In similar speeches in New York and Caracas, Venezuela on the week-end, the IMF Managing Director said the critics have mostly been misinformed about what the IMF is actually doing.
The programs the fund put together to help Thailand, Indonesia and South Korea were not the usual extreme belt tightening, he said. Quite the contrary, they were a "marked departure" from the kind of reform programs the IMF has traditionally supported, Camdessus said.
"The centerpiece of each program is not a set of austerity measures to restore macroeconomic balance, but a set of forceful, far-reaching structural reforms to strengthen financial systems, increase transparency, open markets and, in so doing, restore market confidence," he said.
The only tightening required, said Camdessus, was a sharp but temporary rise in interest rates to halt the rapid exodus of capital fleeing those countries at the first hint of trouble.
Deep currency depreciations are not part of the IMF design, he said, and in fact the currency declines in Asia have been far worse than warranted or desirable. But to reverse that situation, the fund had to demand temporarily high rates to retain the capital still in the country and attract others back.
The cost of those higher interest rates is far less to most companies than the losses they suffer from long, steep slides in the value of their domestic currencies, he said.
To the criticism that the fund's recommendations are too hard in forcing local banks to close and leaving small businesses cut-off from financial resources, Camdessus said the critics miss the point.
"It would be a mistake to allow clearly bankrupt banks to remain open as this would only perpetuate the region's financial crisis, not resolve it," said Camdessus. The best course is to recapitalize (rebuild the financial structure) or close insolvent banks, protect small depositors and require shareholders to take their loses.

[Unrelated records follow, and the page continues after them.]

In₂Rh₃Nb [P4/mmm] by r2SCAN (remark: without LO-TO splitting) -> highest zone-center phonon frequency 223 cm-1
InSr₂Ba [I4/mmm] by r2SCAN (remark: without LO-TO splitting) -> highest zone-center phonon frequency 105 cm-1
γ-InSe [R3m], at 3 GPa by rev-vdW-DF2 (remark: without LO-TO splitting) -> highest zone-center phonon frequency 231 cm-1; vs measured: InSe (γ (3R), R3m) at ambient pressure: highest zone-centre phonon = 225 cm⁻¹ (single crystal, A1 nonpolar mode, Raman scattering)
Ga₂In₂BAs₅ [I4̄m2] by GFN1-xTB (tight binding) (remark: without LO-TO splitting) -> highest zone-center phonon frequency 519 cm-1
BiPtBaO₆ [P312], uniaxial [112̄0] strain of -1% by MACE-MPA-0 (machine-learned potential) (remark: without LO-TO splitting) -> highest zone-center phonon frequency 567 cm-1
Sn₂CdMgSb₄ [I4̄] by PBEsol (remark: without LO-TO splitting) -> highest zone-center phonon frequency 254 cm-1
InTi₄SiN₂ [P6̄m2] by PBEsol (remark: without LO-TO splitting) -> highest zone-center phonon frequency 602 cm-1
AgHg2GaSe3S [Cm] by PET-OMat-S+D3(BJ) (machine-learned potential) (remark: without LO-TO splitting) -> highest zone-center phonon frequency 313 cm-1
CoMo [P4/mmm], (001)-plane biaxial strain: +1% by PBEsol (remark: without LO-TO splitting) -> highest zone-center phonon frequency 233 cm-1
rock-salt vanadium(IV) carbide [Fm3̄m] by r2SCAN (remark: without LO-TO splitting) -> highest zone-center phonon frequency 534 cm-1
CsBrF₂ [Pnnm], at a pressure of 8 GPa by PBEsol (remark: without LO-TO splitting) -> highest zone-center phonon frequency 456 cm-1
Ca3AuN [Pm-3m] by HSE06 (remark: without LO-TO splitting) -> highest zone-center phonon frequency 322 cm-1
Co₃Fe₂Mn [P4/mmm] by HSE03 (remark: without LO-TO splitting) -> highest zone-center phonon frequency 306 cm-1
IrCoW [Imm2] by PET-OMat-S (machine-learned potential) (remark: without LO-TO splitting) -> highest zone-center phonon frequency 202 cm-1
SnGaSb [P3̄m1], +3% [11̄00] uniaxial strain, lateral dimensions fixed by PBEsol (remark: without LO-TO splitting) -> highest zone-center phonon frequency 232 cm-1
ordered CdS₀.₅Se₀.₅ [P4̄m2] by PET-MAD-S 1.6 (machine-learned potential) (remark: without LO-TO splitting) -> highest zone-center phonon frequency 276 cm-1
TiPt4Al [Cmmm] by EAM (force field) (remark: doubtful: it relaxed to a cell whose proportions differ from the given one's by over 8%; without LO-TO splitting) -> highest zone-center phonon frequency 303 cm-1
Al₃CuNbTa [R3m] by PET-OMAD-S (machine-learned potential) (remark: without LO-TO splitting) -> highest zone-center phonon frequency 529 cm-1
MgCd3Te4 [P-4m2], on the lattice of MgZn3Te4 by r2SCAN (remark: without LO-TO splitting) -> highest zone-center phonon frequency 319 cm-1
Pd2NiIn4 [R-3m] by PBEsol (remark: without LO-TO splitting) -> highest zone-center phonon frequency 211 cm-1
WLuO₄ [P2/c], (010)-plane biaxial strain: +1.6% by MACE-MPA-0 (machine-learned potential) (remark: without LO-TO splitting) -> highest zone-center phonon frequency 690 cm-1
hydrogen [Pa3̄], at a pressure of 3 GPa by rVV10 (remark: without LO-TO splitting) -> highest zone-center phonon frequency 4368 cm-1; vs measured: H2 (P63/mmc) at ambient pressure: highest zone-centre phonon = 4150 cm⁻¹ (coherent Raman spectroscopy of the Q1(0) vibron)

Camdessus said there is need for continued review and refinement of the international financial institutions and their role, but there is no denying their central value to the global economy.
He said there are six pillars upon which continued reform of the IMF and other global institutions should be built, including more effective IMF surveillance over countries' economic policies, fuller disclosure of all relevant economic and financial data, regional surveillance among neighboring countries, general financial sector reform, including better national regulation and supervision, and more effective structures for orderly debt workouts, including for the private sector.

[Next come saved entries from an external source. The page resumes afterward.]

Computed values

| Formula | Symmetry | System | Functional | Remark | Calculated bandgap [eV] | measured |
|---|---|---|---|---|---|---|
| IrNi2Cu2Al5 | Cm | biaxially strained by +2% in the (001) plane | r²SCAN | - | 0.00 | - |
| Sn2GeSiO8 | Cmm2 | uniaxial strain ε = -4.5% along [001] | HSE | - | 3.73 | - |
| Hf3ZrSe8 | P-4m2 | at 12 GPa | r²SCAN | - | 0.25 | - |
| NaVSe2 | R-3m | - | r²SCAN | doubtful: so small a gap may close between the k-points | 0.07 | - |
| Na3As-type trilithium phosphide | - | - | GGA-PBEsol | - | 0.62 | - |
| Pb2HfZrO6 | I4mm | +2% biaxial strain in the (110) plane, other dimensions held | PW91 | - | 2.17 | - |
| ReC2 | P63/mmc | - | PW91 | - | 0.00 | - |
| ordered Zr0.5Ti0.5Ge | Pmn21 | lattice parameters set to ZrTiSi2 values | WC | - | 0.00 | - |
| Sc2InN3 | P-3m1 | biaxially strained by +2% in the (0001) plane | GGA-PBE | - | 1.13 | - |
| GeSiO4 | Cmmm | - | PW91 | - | 2.63 | - |
| Hg2Sb2O5 | P-3m1 | - | SCAN | - | 0.00 | - |
| α-Sr3P2O8 | - | - | GGA-PBE | - | 6.01 | - |
| GeSi2N4 | P21/m | external pressure of 5 GPa | GGA-PBE | - | 3.96 | - |
| TiMoS4 | P-6m2 | biaxially strained by +1.5% in the (0001) plane | DFT-LDA | - | 0.00 | - |
| Ru2PtNi2Si10 | R3m | - | SCAN | - | 0.00 | - |
| Mn2ZnS3 | Immm | uniaxial strain ε = +1.5% along [001] | DFT-LDA | not the ground state | 0.00 | - |
| Mg2NbO4 | Imma | - | GGA-PBE | - | 0.00 | - |
| LaB6 | Pm-3m | on the lattice of YB6 | r²SCAN | - | 0.00 | - |
| GaAlAsSb | R3m | +1.5% uniaxial strain along [0001] | GGA-PBEsol | - | 0.33 | - |
| TiZrGe | Cmcm | biaxially strained by -1.2% in the (001) plane | r²SCAN+SOC | - | 0.00 | - |
| GaAlNP | Pmm2 | uniaxial strain ε = -1.5% along [100] | LAK | doubtful: so small a gap may close between the k-points | 0.04 | - |
| tetragonal CsAuI3 | I4/mmm | - | HSE06@PBE | - | 1.14 | band gap = 1.06 eV (powder, optical absorption edge) |
| layered lithium niobite | - | (0001) in-plane biaxial strain of +3%, no out-of-plane cell relaxation | PBE0@PBE | - | 2.82 | - |
| MnP-type platinum monosilicide | - | (100) in-plane biaxial strain of +3%, no out-of-plane cell relaxation | GGA-PBEsol | - | 0.00 | unstrained PtSi (B31, Pnma): band gap = 0 eV (a metal, no gap) |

Camdessus said there is also need for an "orderly liberalization" of international capital flows, but not a "mad rush" to full immediate liberalization nor a return to antiquated restraints. "The last thing you must liberalize is the very short-term capital movements," he said, recalling both the effects of too-quick withdrawal of short-term capital from Asia, on the one hand, and Chile's disastrous attempt to impose full controls on short-term flows.
Camdessus added another pillar after speaking -- the need to fight corruption at every level.